Note to self: I must not murder hooligans. Perhaps I should make this my current mantra.

The biggest beef block of tofu I have about what happened is this: All signs indicate this was the work of bored/drunk/stupid teenagers. Three weeks ago there was also a rash of car theft in our neighbourhood that pointed toward amateurs.

And, if all these assumptions are true, where on earth are the parents?

My generation is pretty much the most selfish one I've ever seen. To be honest I'm almost embarrassed to be in my 30's. We're obsessed with instant gratification and the accumulation of things: big houses, big cars, big vacations, the nicest bodies, designer clothes, the newest electronics, 40 different t.v. shows we have to watch every week, so could you please not disturb us right now, son? We're trying to catch up on Grey's and CSI. Why don't you go do something somewhere else, ok? That's a good boy. Come back whenever.

If teenagers are taking a crowbar to the back of a vehicle in the middle of the night, I'm going to point a finger right into their livingrooms and ask what the hell is going on. And before anyone feeds me the 'maybe they have single parents who work shifts' line, can I just say that, being as insanely popular as I am, I know many single parents - some of them who do shift work and are not always home - and they do a fantastic job at spending quality time with their children and making sure they feel loved.

There are very few good excuses in my book. And my book is the only book worth checking out. Unless you're religious that is, and then maybe it's one of two only books. (I say this so as not to get lightninged by an angry diety)

Back to you neglectful parents: Something's going on and it can probably be fixed, so fix it. It's often as simple as getting to know your child. Mother of the year I am definitely not and mistakes will be made around here, but rest assured I will know where they are at 3AM. And God help them if I find out they were supposed to be sleeping at Timmy's house and they're out in a pre-penitentiary posse.
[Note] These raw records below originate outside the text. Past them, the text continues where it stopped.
Computed values

## ordered In₀.₄Ga₀.₂Al₀.₄N (F222, #22)
PET-MAD-S 1.6 (machine-learned potential) results
volume: 13 Å³/atom

## La₅Pb₃Sb (P6₃/mcm, #193), V_La⁰ (7-fold site), 36-atom supercell
HSE06 hybrid DFT results
density of states within about 0.4 eV of the Fermi level: 0.525 states/eV per atom

## Ba₂NbN₃ (C2/c, #15), V_Nb⁰, 24 atoms per supercell, pure elements as reference
MS1 results
remark: doubtful: it includes the strain energy of another functional's geometry
formation energy: 10.9 eV

## LaRhSn₂ (Cmcm, #63), (100) surface plane, 6.8 Å thick film
DFT (PBEsol) results
work function: 3.7 eV

## γ-Ti3O5 (C2/c), Si substituting for Ti (site 1 of 2), 1 in 12
MGGAC results
density of states within about 0.4 eV of the Fermi level: 0.557 states/eV per atom

## MnCu₃Al₄ (P4/mmm, #123), (110) surface plane, 4.1 Å thick film
HSE06 hybrid DFT results
net magnetic moment: 0.5 μB/atom

## MoCu (P4/mmm, #123), Nb_Mo, substituted fraction x = 1/16
PET-OMat-S (machine-learned potential) results
substitution energy: -0.2 eV

## ordered Zn₀.₇₅Cd₀.₂₅S₀.₂₅Se₀.₅Te₀.₂₅ (Pm, #6)
DFT (PBEsol) results
volume: 24 Å³/atom

## ZrW2 (P63/mmc)
r2SCAN meta-GGA results
density: 13.71 g/cm³
mean distance to the nearest neighbour: 2.822 Å
lattice constant a: 5.428 Å
lattice constant c: 8.718 Å
mean distance from Zr to its 16 nearest neighbours: 3.198 Å
experiment: ZrW2 (Cu2Mg type, Fd-3m): density = 14.31 g/cm³

## Rh₂B (Pnnm, #58), (001) surface plane, 4.7 Å thick film
DFT (PBEsol) results
density of states within about 0.2 eV of the Fermi level: 1.518 states/eV per atom

## V2ZrCrN4 (Pmmm)
r2SCAN meta-GGA results
density: 6.271 g/cm³
mean distance to the nearest neighbour: 2.107 Å
lattice constant a: 3.045 Å
lattice constant b: 4.383 Å
lattice constant c: 5.975 Å
mean distance from V to its 6 nearest neighbours: 2.153 Å

## LaPd₄P₂ (P4₂/mnm, #136), Te_P, substituted fraction x = 1/8
optB88-vdW results
density of states within about 0.4 eV of the Fermi level: 0.618 states/eV per atom

## Ga₅AlAsSb₅ (P3m1, #156), In_Ga (site 2 of 5), substituted fraction x = 1/15
revPBE0 results
theoretical widest gap near the Fermi level: 0.402 eV
theoretical gap between filled and empty levels: 0.402 eV

## MgPbSe₂ (C2/m, #12), (100) surface plane, 16.2 Å thick film
HSE12 results
ionization energy: 4.8 eV

## GaAl₆N₃P₄ (R3m, #160), V_Al⁰ (site 5 of 6), 42-atom supercell
DFT-LDA results
remark: doubtful
net spin moment of the cell: 0.270 μB
largest spin moment on one atom: 0.048 μB

## ZrTeS₄, Zr_Te⁰ in a sheet, 36-atom supercell
TM results
ionization energy: 6.2 eV

## ordered In₀.₇₅Ga₀.₂₅P₀.₂₅Sb₀.₇₅ (R3m, #160), (11-20) surface plane, 8.8 Å thick film
HSE06 hybrid DFT results
theoretical band gap: 1.4 eV

## SrAu₆Si (R-3m, #166)
DFT (PBEsol) results
density of states within about 0.2 eV of the Fermi level: 0.343 states/eV per atom
shear modulus (Hill average): 11.32 GPa
Young's modulus (Hill average): 32.77 GPa
elastic constant C11: 165.1 GPa
elastic constant C12: 90.35 GPa
elastic constant C13: 79.92 GPa

## CoRu₅Ni₂Cu₆ (Amm2, #38)
r2SCAN meta-GGA results
formation energy: 0.2 eV/atom

## SrPdZn (Pnma)
PET-OMat-S (machine-learned potential) results
formation energy: -0.6 eV/atom

## Y3ZnGa3Ge2 (P-62m)
DFT-LDA results
density of states within about 0.2 eV of the Fermi level: 0.359 states/eV per atom

## Mg4Zn3O7 (R-3m), In substituting for Zn (site 1 of 2), 11.1% In
r2SCAN meta-GGA results
theoretical widest gap near the Fermi level: 2.418 eV
theoretical gap between filled and empty levels: 0.000 eV

## Nb7C3N4 (P-6m2)
DFT (PBEsol) results
elastic constant C33: 807.9 GPa
elastic constant C44: 154.1 GPa
Poisson's ratio (Hill average): 0.253

## ordered AlP₀.₆As₀.₄ (C2, #5), (100) surface plane, 8.8 Å thick film
HISS results
electron affinity: 4.6 eV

DFT results

α-cristobalite SiO2(101) surface with 4.9 single silanol groups/nm², reaction O-Si(OEt)3* + H → O-Si(OEt)2(OCHMe)* + H2 (hydrogen abstraction by a radical; following O-H* + Si(OEt)4 → O-Si(OEt)3* + EtOH; the grafted Si is bonded to one O of the surface), lateral cell size 1.63 nm² / r2SCAN+rVV10 / ΔZPE (adsorbed reactants → transition state) -0.08 eV / ΔZPE (separated reactants → transition state) -0.08 eV / change in zero-point energy from isolated reactants to isolated products -0.13 eV
dimerized Si(100)-(2×1) with one terminal Si-H bond per dimer atom, etch step (*O)2(*SiH)SiH + HCl(g) → (*O)(*SiH)SiHCl + *OH (HCl breaking the Si-O back bond; O inserted in two of its back bonds), 1.18 nm² slab model / r2SCAN+rVV10 / ZPE correction to E_a (adsorbed state → TS) 0.01 eV / ΔZPE (separated reactants → TS) 0.06 eV / zero-point energy term in the adsorption energy of the pre-reaction complex 0.05 eV / ZPE(product) − ZPE(separated reactants) 0.12 eV
Si0.5Ge0.5(100) with coadsorbed OH (on every dimer Si) and H (on every dimer Ge) in an alternating-side pattern along the row, etch step (*Ge)2(*GeH)Si(OH) + HBr(g) → (*Ge)2(*GeH)SiBr + H2O(g) (HBr replacing OH), fourfold-coordinated Si, initially 1.66 Å from O and 2.39/2.39/2.46 Å from its Ge neighbors, 1.66 Å bond dissociates, 1.22 nm² simulation cell / r2SCAN+rVV10 (remark: one random arrangement of the alloy) / ZPE correction to E_a (adsorbed state → TS) 0.09 eV / ΔZPE (separated reactants → TS) 0.15 eV / zero-point energy term in the adsorption energy of the pre-reaction complex 0.05 eV / zero-point contribution to ΔE_rxn from separated reactants to separated products 0.07 eV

DFT results

r²SCAN+U predicts that layered LiCrO2 (space group R-3m) has a shear modulus of 86.9 GPa, a Young's modulus of 216 GPa, a Poisson ratio of 0.24, a density of 4.33 g/cm³, a hydrostatic bulk modulus of 136 GPa and a universal anisotropy index of 0.81. As measured, LiCrO2 (R-3m) has a bulk modulus of 161 GPa.
r²SCAN+rVV10 gives SrIn₂P₂ (space group P2₁/m, No. 11) a shear modulus of 31.5 GPa, a Young's modulus of 77.8 GPa, a Poisson ratio of 0.24, a density of 4.89 g/cm³, a hydrostatic bulk modulus of 47.5 GPa and a universal anisotropy index of 0.69.
r²SCAN+rVV10 gives ordered Sr₀.₅Ca₀.₅P (space group P6̄2m, No. 189) a shear modulus of 33.7 GPa, a Young's modulus of 83.6 GPa, a Poisson ratio of 0.24, a density of 3.03 g/cm³, a hydrostatic bulk modulus of 53.8 GPa and a universal anisotropy index of 0.05.
r2SCAN predicts that K4Mo2O6S2·3H2O (space group C2/c) has a shear modulus of 9.0 GPa, a Young's modulus of 24.0 GPa, a Poisson ratio of 0.33, a density of 2.48 g/cm³, a hydrostatic bulk modulus of 23.1 GPa and a universal anisotropy index of 0.45.
r2SCAN predicts that AgGa(SeO₄)₂ (space group C2/m, No. 12) has a shear modulus of 27.4 GPa, a Young's modulus of 69.6 GPa, a Poisson ratio of 0.27, a density of 4.82 g/cm³, a hydrostatic bulk modulus of 36.1 GPa and a universal anisotropy index of 2.5.
r2SCAN predicts that Sc₆Os₇Al₁₆ (space group Fm3̄m, No. 225) has a shear modulus of 86.2 GPa, a Young's modulus of 217 GPa, a Poisson ratio of 0.26, a density of 7.18 g/cm³, a hydrostatic bulk modulus of 151 GPa and a universal anisotropy index of 0.70.
r²SCAN+U predicts that TaVO₄ (space group P2/c, No. 13) has a shear modulus of 90.6 GPa, a Young's modulus of 239 GPa, a Poisson ratio of 0.32, a density of 7.48 g/cm³, a hydrostatic bulk modulus of 219 GPa and a universal anisotropy index of 0.33.
r2SCAN gives LaMn₂Si₂B (space group P4/mmm, No. 123) a shear modulus of 87.6 GPa, a Young's modulus of 208 GPa, a Poisson ratio of 0.19, a density of 5.57 g/cm³, a hydrostatic bulk modulus of 110 GPa and a universal anisotropy index of 0.04.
{"formula": "PdSnSe2", "sg": "Pmn21", "case": "(010) surface", "xc": "RPBE", "E_vac − EF [eV]": 4.93}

{"formula": "hafnium zirconium oxide Hf3ZrO8", "sg": "P1", "xc": "r2SCAN", "volume [Å³ per atom]": 12}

Computed values

| formula | symmetry | method | result |
|---|---|---|---|
| CaScSi2 | Amm2 | DFT (r2SCAN) | ε″ (interband, 3 eV) 15; ε″ (interband, 5 eV) 8.8 |
| HfTa2Fe3 | P4/mmm | DFT (r2SCAN) | ε″ (interband, 0.5 eV) 56; ε″ (interband, 0.75 eV) 45; ε″ (interband, 1 eV) 36; ε″ (interband, 1.25 eV) 33; ε″ (interband, 1.5 eV) 29; ε″ (interband, 2 eV) 23 |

Alright, I admit it. I'm feeling a bit ranty. But we're going to be out $350+ by the time this is said and done. We don't exactly have that money lying around and I've already put the idea of prostitution out of my mind as a quick cash grab. I even returned the micro mini skirt and leopard print shawl. I told Vicious D. Loco to take his Cadillac to another corner. Sometimes I regret the decision, but I think I might need to find another way to pay for all these little "surprises" that keep coming up.

I suppose I could write the next bestseller, but that's so overdone.

In the meantime I'm going to go out in Vanzilla and scope out the 'hood. All the delinquents can cower as I pull up blasting Katy Perry and asking them where their parents are. Domination and intimidation is the name of the game; it's quite a bit like dog training or bad parenting.

The Juvenile Delinquent Whisperer. Maybe I could just get a show on TLC. That would pay for a lot of glass.